Labor still tried to forge ahead on its small-potato economic offerings, most of which were hand crafted at the blessing of the productivity commission, while Senator Payman announced that she would abstain from voting on senate matters for the rest of the week, unless a "matter of conscience" comes up and in that case she will uphold the values of the Labor Party, standing to her convictions to cross the floor as per party policy.
Her removal may be a procedural thing, a fait accompli that is a consequence of breaking with party unity, and Payman herself knows that if she defies caucus, she jeopardises her party membership, but she crosses the floor with a sense of urgency that reflects the stance of most Australians, and a sense of morality that is sorely missing from this iteration of the Australian Labor Party.
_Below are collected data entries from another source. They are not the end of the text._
{"compound": "Cr₂Cu₃Ge₄Tb₆Zn", "space_group": "P2₁3, cubic", "method": "ML-r²SCAN", "absorption of a small sphere in water (700 to 1350 nm) [μm²/μm³]": 4.65}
monoclinic C3 S3 Ta2 Ti4 in C2/c by ML-r²SCAN => formation energy with spin-orbit coupling -1.3 eV/atom
CaCo2In in Fm-3m by ML-r²SCAN => formation energy with spin-orbit coupling 0.1 eV/atom
tetragonal Mg2 Pb1 S4 in P4$_{1}$22 by ML-r²SCAN => formation energy with spin-orbit coupling -1.0 eV/atom
trigonal Au6 In8 La4 Pt5 in P3m1 by ML-r²SCAN => formation energy with spin-orbit coupling -0.8 eV/atom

Crystal	Space group	Functional	Transverse speed of sound [km s⁻¹]
InPd5Nb4	Pmmm	ML-r2SCAN	2.65
ZnSr2GeS	P2_1/m	ML-r2SCAN+rVV10	2.46
AuAg2MgBa	P1	ML-r2SCAN	1.43
CHRaN4S	P21/c	ML-r2SCAN+rVV10	1.94
SnNiY2Si4	Amm2	ML-r2SCAN	3.15
Pb2CsF5	I4/mcm	ML-r2SCAN+rVV10	1.53
AuGaTi4N2	P-6m2	ML-r2SCAN	3.66
TaIrAu	Imm2	ML-r2SCAN	2.18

Crystal, Symmetry, Case, Functional, Remark, Result
amorphous Si54Y36Ac10 oxynitride with 11% N, -, -, an ML model of a learned potential, -, mass density (ρ) 3.98 g/cc
Cd-doped Cu at 500 K, -, -, ML-DFT (r2SCAN), -, free energy of solute segregation to grain boundaries -0.51 eV
Ti2PdIr2(010), No. 71, -, an ML model of the study of adsorption in HSE06 (starting from r2SCAN+rVV10's structures), -, CO adsorption energy (HSE06) -2.10 eV
SrTmBeTaO6(100), No. 4, -, ML-DFT (r2SCAN), 4f levels left out, IP 6.15 eV
Ni(001) bonded to SrMoO4(001), -, -, ML-r2SCAN+rVV10 with HSE06 band edges, -, n-type Schottky barrier height 0.96 eV
RbThF5, No. 57, -, ML-r2SCAN+rVV10, -, formation energy -3.92 eV per atom
Au5Ge2As3(10-1), No. 1, -, ML-RPBE, -, CO adsorption energy (RPBE) -0.18 eV
Rb4CdF6, R-3c, at 300 K, ML-DFT (r2SCAN), -, lattice thermal conductivity without isotope scattering 0.98 W/m-K
Zn3Ni16Pt14Au24, No. 12, -, ML-DFT (r2SCAN), -, estimated E_gap 0.00 eV
"largely disordered C/a-Al2O3 interface, interfacial oxygen 7 nm⁻²", -, -, ML-DFT (r2SCAN), a learned potential made the glass, W_sep (unrelaxed) 2.08 J m⁻²
Li2Mn3GaO8, No. 12, -, ML-r2SCAN+U, -, electron effective mass m* 1.50 m_e
As2O5, No. 19, -, ML-DFT (r2SCAN), -, total (electronic + ionic) dielectric constant 8.9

rhombohedral Y7Lu24NbO48 (R-3) | ML-HSE | predicted Eg 1.87 eV
Ni3AgGe3PSe8 (Pmc21) | ML-HSE | predicted Eg 0.86 eV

{"formula": "Ti₅Ni₃C", "sg": "P6₃/mcm", "case": "(112̄2) slab", "xc": "an ML model of the study of adsorption in HSE06 (starting from r2SCAN's structures)", "energy of adsorption of COOH from the Heyd–Scuseria–Ernzerhof (HSE06) functional [eV]": -2.8}
{"formula": "silicon (Si)", "sg": "Im3̄m", "case": "Cu in dilute solid solution", "xc": "ML-r2SCAN", "solution energy referenced to the solute's elemental chemical potential [eV]": 0.8}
Formula	Symmetry	Theory	Intrinsic resistivity at 300 K [μΩ·cm]
Mg2Pd	Fd-3m	ML-r2SCAN	18
Yb3B4O	R-3m	ML-PBEsol	33
LaTeS	Cmcm	ML-r2SCAN	33
LaTi4N3	Cm	ML-PBEsol	59
SrSn	Cmcm	ML-r2SCAN	47
LiBaNi2H6	Fm-3m	ML-PBEsol	5
TiCu6Zn5	Cmmm	ML-PBEsol+SOC	25
SrLa7Ni2Ag2	P4/nmm	ML-r2SCAN	132
titanium trialuminide	Pm-3m	ML-r2SCAN	10
Zr5Pb3S	P63/mcm	ML-r2SCAN	74
PtBe3	I4/mmm	ML-r2SCAN	12
TmZnSn2	P4/nmm	ML-r2SCAN	27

| Crystal | Space group | Case | Functional | Result |
|---|---|---|---|---|
| Gd₂VFe₃O₈ | #3 | - | ML-r2SCAN+rVV10 | estimated VBM–CBM gap 0.14 eV |
| Cr5Co3 | R-3m | (0001) surface | ML-RPBE | DFT-RPBE adsorption energy E_ads of H -0.59 eV |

Learned estimates of DFT results

Task: estimate the ML-r2SCAN+U result for CrAlLuSbO₆ in R3m.
Answer: electron band mass 1.9 m0

Task: estimate the ML-r2SCAN result for the (001) surface of TaPtZn2 in Pmmn.
Answer: energy of hydrogen adsorption with the regularized-restored SCAN (r²SCAN) functional -0.4 eV

Task: estimate the ML-r2SCAN result for the Co host with Ge solute at T = 600 K.
Answer: GB segregation free energy -0.3 eV

Q: What does ML-HSE06 give for the (21-31) surface of CuZnVO4 in R3 (from the bulk band edges)?
A: The VBM depth below vacuum is 6.6 eV.

Task: estimate the ML-HSE06 + SOC result for an AlPSb (Sb fraction 0.25)/Al₀.₈₁₂₅Ga₀.₁₈₇₅As₀.₇₅Sb₀.₂₅ heterostructure, strained to Al₀.₁₂₅Ga₀.₈₇₅P (001) (remark: this method failed a lab check).
Answer: valence-band edge of AlP₀.₇₅Sb₀.₂₅ above that of Al₀.₈₁₂₅Ga₀.₁₈₇₅As₀.₇₅Sb₀.₂₅ -0.3 eV

Q: What does ML-HSE06 on a learned potential's paths give for Mg migration by the vacancy mechanism in MgO in F-43m (charge: 2, path: the easiest)?
A: The migration barrier is 1.2 eV.

Task: estimate the ML-r2SCAN+U result for LaK₂F₅ in Pmmm.
Answer: E_f -3.7 eV per atom

Q: What does ML-r2SCAN give for MgAg on CdS(0001)?
A: The interfacial energy is -0.7 J m-2.

Q: What does ML-r2SCAN+rVV10 with HSE06 band edges give for Os(0001) on Sr-ended SrZrO3(101) (orthorhombic perovskite structure)?
A: The n-SBH is 2.2 eV.

Q: What does ML-r2SCAN give for IrGa on O-terminated diamond(110)?
A: The interfacial energy is 0.6 J m-2.

Task: estimate the ML-r2SCAN result for the crystalline W₃Lu/HfO₂ interface (remark: a learned potential made the glass; this method failed a lab check).
Answer: Φm,eff 3.7 eV

Task: estimate the ML-r2SCAN result for ZnAu₃Ca₂ in Pmm2.
Answer: estimated bandgap energy 0.0 eV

And that is a hard thing for Albanese and Marles to stuff back into a box.
Payman walks out into exile with the last courage the party ever knew. Labor may come to regret that it chose to snuff out the youngest member of the party, choosing to isolate her crossing the floor to support a policy they don’t have the will to uphold. The young senator holds a mirror to the Albanese government, and is being punished for showing Labor their own moral untethering, pointing out the reactionary hypocrisy used to justify their support for a genocide. Penny Wong was a senior aspirationalist in the Gillard government when she chose to support her career over her own beliefs, and that is her choice to make alone, but Payman sits as a backbencher who can’t stand the killing in Gaza like the rest of us, and her removal will take many humanitarian Labor voters away for good, making moribund the remnants of human dignity left in the ALP.
Among claims that some of her fellow members tried to “intimidate” her to quit, Payman released an official statement in which she claimed “I have been exiled”. With a tide of public opinion supporting her action, and against the party position, combined with a wave of irrefutable evidence from international bodies in consensus on Israels crimes against humanity in Gaza, Labor’s response all in the name of collective party solidarity that may look like a normal procedural matter on any other given day, ends up looking like a further example of this government’s critical failure on Gaza.
Great piece Joel.
When was the last time we saw a major party MP or Senator specifically acting on their conscience? Senator Payman is to be commended for her courage against the suffocating atmosphere of the ALP.
Major Party internal whipping of MPs is the death of individual and independent thought. No wonder a third of Australians don’t identify with either party.
TELLING the TRUTH, again, Mr Jenkins.